NEW HANOVER COUNTY — Amid the maze of hundreds of streets and dozens of neighborhoods along South College Road between Shipyard Boulevard and Monkey Junction, one spot stands out: An area just south of the Lansdowne neighborhood and Cape Fear Academy is a rare find in Wilmington — nearly 65 acres of undeveloped land.

That might not be the case for long, if the New Hanover County Commissioners accept the recommendation of the county’s planning board to approve a request to build up to 460 residential units and commercial space on the land. Part of the Cameron family’s portfolio, it’s the last large undeveloped parcel in that busy stretch of South College.

The site sits to the west of an existing development, Whiskey Branch, which was previously developed by the same applicant with 156 residential units. 

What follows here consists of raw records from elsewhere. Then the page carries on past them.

Estimates for ideal, clean interfaces

Q: What does estimated r2SCAN+rVV10 give for monoclinic Ga2O3 (100) deposited on half-Heusler LiAlGe (110)?
A: The work of separation per unit area is 1.24 J/m².

Task: estimate the estimated r2SCAN+rVV10 result for Fm-3m SrO(100) on Fm-3m NaBr(100).
Answer: work of separation per unit area 0.37 J/m²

Surrogate-model predictions

## cubic calcium fluoride in Fm-3m, interstitial nickel complexed with a carbon atom occupying a calcium lattice site
ML-predicted HSE results
association energy (positive if bound) for (C(Ca)–Ni(i)) (q = +5) from C(Ca) (q = +2) + Ni(i) (q = +3): -0.79 eV

## corundum (alumina), tungsten atom occupying an aluminum lattice site complexed with a tellurium atom occupying an oxygen lattice site
estimated HSE results
remark: shallow levels aren't counted
transition level ε(-2/-3) measured from the VBM: 7.87 eV

## cubic carbon in Fd-3m, silicon substitutional complexed with a nitrogen substitutional
ML-estimated HSE results
remark: shallow levels aren't counted
transition level ε(+1/0) measured down from the CBM: 1.72 eV

## rutile SnO2 in P42/mnm, C on Sn's site next to Zn on Sn's site
ML-HSE results
remark: shallow levels aren't counted
transition level ε(-1/-2) measured from the VBM: 1.69 eV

Estimated by a model fitted to DFT

Within ML-HSE06, Be on C's site next to vanadium (V, which isn't a vacancy) on Si's site in 4H-SiC [P63mc] is found to have a pair binding energy for neutral pair from neutral constituents (positive means attraction) of 1.84 eV.

The In–W complex (In$_{\mathrm{Zr}}$–W$_{\mathrm{Zr}}$) in monoclinic zirconium oxide was studied in ML-HSE06 (remark: shallow levels aren't counted), where its ε(−/2−) − E$_{v}$ equals 5 eV.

Surrogate-model predictions

* Ta5Ge3(110) [I4/mcm]/Pb(100) [Fm-3m] interface: estimated r²SCAN+rVV10 work of separation W_sep 2.1 J m⁻²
Estimated by a model fitted to DFT

Compound	Method	Remark	Work of separation [J/m²]
RbCaF3(110)/DyNiSb(110) stack	ML-r²SCAN+rVV10	-	1.3
YPd3(111)/MgAl2O4(111) stack	ML-r²SCAN+rVV10	this method failed a lab check: work of separation	2.9
ScPt3(111)/BaAg5(0001) stack	ML-r²SCAN+rVV10	-	2.7
Ti2AlC(0001)/Ba3SnO(100) stack	ML-r²SCAN+rVV10	-	2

Previously: Hotel, grocery store, apartments planned for re-emerging South College Road development

Developers walked away from the project plans last year after securing a previous 4-3 approval from the planning board. After taking community input and revising the plans, the project once again came before the planning board, earning an unanimous recommendation Thursday after board members were pleased with the new application, which included a more discreet impact to traffic, vegetative buffers and tree preservation. 

The final approval is now up to the board of commissioners, who will decide on the rezoning at a future meeting.

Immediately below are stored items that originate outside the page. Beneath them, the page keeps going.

Rough figures, taken from calculations and perturbed at random

When the N_C-P_Si pair in 3C-SiC is calculated with approximate HSE06, the fixed-charge binding energy for N_C(+1) + P_Si(+1) + 2 e⁻ → N_C–P_Si(0) is -0.18 eV.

Estimated by a model fitted to DFT

Calculations on a nearest-neighbor pair of a Ni_i interstitial and Mo substituting for Zn in wurtzite ZnO [P63mc] with estimated HSE06 yield a E_B (neutral) of 0.51 eV.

Estimates for ideal, clean interfaces

Q: What does estimated r2SCAN+rVV10 give for V3Ge(100)/BaNb4O6(001)?
A: The work of separation is 2.1 J m⁻².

Approximate values: calculated results with some random noise added.

The approximate HSE06 + spin-orbit coupling data give the conduction band offset E_c(second layer) − E_c(first layer) for In0.125Ga0.875As0.6875Sb0.3125/GaAs0.3125Sb0.6875 on InP(001) as about 0.3 eV.
The short answer is that the approximate r2SCAN meta-GGA highest saddle-point energy for solute jumps for diffusion of Ag-site Ru via Ag vacancies in silver (Ag) is 1.41 eV.
The predicted segregation energy from bulk Si0.25Ge0.75 for arsenic replacing germanium or silicon at the interface between the Ge layer and the Si0.25Ge0.75(001) substrate (1.59×10¹⁴ atoms/cm²) (remark: the alloy is an ordered stand-in), using approximate HSE06 hybrid DFT, is about -0.02 eV.
With exchange and correlation described by approximate r2SCAN+rVV10 with HSE06 band edges, the conduction band offset E_c(film) − E_c(substrate) for tetragonal ZrO2(101)/tetragonal TaBO4(100) is about -0.1 eV.
With the approximate dielectric-dependent hybrid + spin-orbit coupling functional, the conduction band offset E_c(second layer) − E_c(first layer) for the KNbxSb1−xO3 (x = 0.5)/KNbO3 heterojunction on a (001) KNb0.5Sb0.5O3 substrate (remark: this method failed a lab check: barrier for electrons) works out to about -1.3 eV.
Note on 1L-ZrS2/1L-PtSe2: conduction band offset E_c(top layer) − E_c(bottom layer) with approximate r2SCAN+rVV10 with HSE06 band edges is -0.99 eV.
Within the approximate r2SCAN meta-GGA approximation, the migration barrier for 3D percolation for Ag migration by the interstitial mechanism in TiO2 (I41/amd, anatase, charge +1) takes the value 0.9 eV.
In the case of Be at the B position neighboring B on the N site in h-boron nitride (P63/mmc) (remark: B_N–Be_B(+3) may not be converged; B_N–Be_B(+1) may not be converged), the (+3/+1) transition level above the valence band from approximate HSE06 hybrid DFT is about 1.39 eV.
The E_seg (bulk → site) obtained with approximate HSE06 (VASP, unrelaxed, k points: 2) for Si0.5Ge0.5 contacted by an amorphous Ti0.50(Si,Ge)0.50 film containing carbon on germanium site 3 (adjacent to 5 Ti, 1 Ge and 1 Si, sample 13) is 0.02 eV.
With exchange and correlation described by approximate r2SCAN meta-GGA, the segregation energy from bulk InP for Mg in place of Al or In at the interface of In0.5Al0.5As on InP(001) (1.43×10¹⁴ per cm²) is -0.08 eV.
In this work, the binding energy E_b ((Mg_Zn–Va_Zn)^{+1} from Mg_Zn^{0} + Va_Zn^{+1}, energy cost of separating the pair) for a vacant Zn site neighboring Mg at the Zn position in IGZO (InGaZnO4) (P2/m, ordered alloy structure) (remark: the host may rearrange around Mg_Zn–v_Zn(+1); a lower state of Mg_Zn–v_Zn(+1) may be missing; the host may rearrange around v_Zn(+1); a lower state of v_Zn(+1) may be missing) at the approximate HSE06 hybrid DFT level is 0.6 eV.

Last year, the developers sought to rezone only 20 acres of the entire 64-acre site. They were given unanimous approval for a special use permit in June 2019, allowing 324 apartment units. That application was withdrawn.

With this move, the applicant is now trying to rezone the entire 64 acres to a planned development community, which requires a master plan. Of the 460 units slated, 40 will be residential units within a mixed-use building, 250 will be multi-family apartment units, and 170 will be single-family, townhomes, duplexes and triplexes.

The adjacent parcel, the existing portion of Whiskey Branch, will only be connected to the proposed development with an emergency vehicle access. 

The developers hope to complete build out by 2024, but noted the date was probably on the early side. 

“I would much rather see it developed in this form, than in little tiny pieces over the next couple years coming before us,” board member Donna Giradot said. 

Board members said the reality was that the parcel would be developed regardless of whether the applicant was successful in applying for the “planned development” rezoning or not. They were interested in hearing about mitigating hectic traffic on College Road.

The application states the development would ease traffic congestion by adding the commercial space closer to a large number of residents, allowing them quicker access to shopping and services. Upon full build-out, the entire 64-acre project will generate 8,900 additional weekday vehicle trips, according to traffic analyses.

Plans for the expansion of Whiskey Branch show its developer, Dry Pond LLC, is hoping full build-out will consist of at least 460 apartments, 50,000 square feet in general office space, and 122,750 square feet of retail.

“We see this as black and white as a zoning application, but understandably there were people in the neighborhood who were curious about, ‘What is this going to look like,’” Sam Franck, representing the applicants, told the board. 

According to the application, the hope is to include a gourmet grocery store, electrical car charging capabilities, a coffee shop and an electronics store among the site’s retail tenants.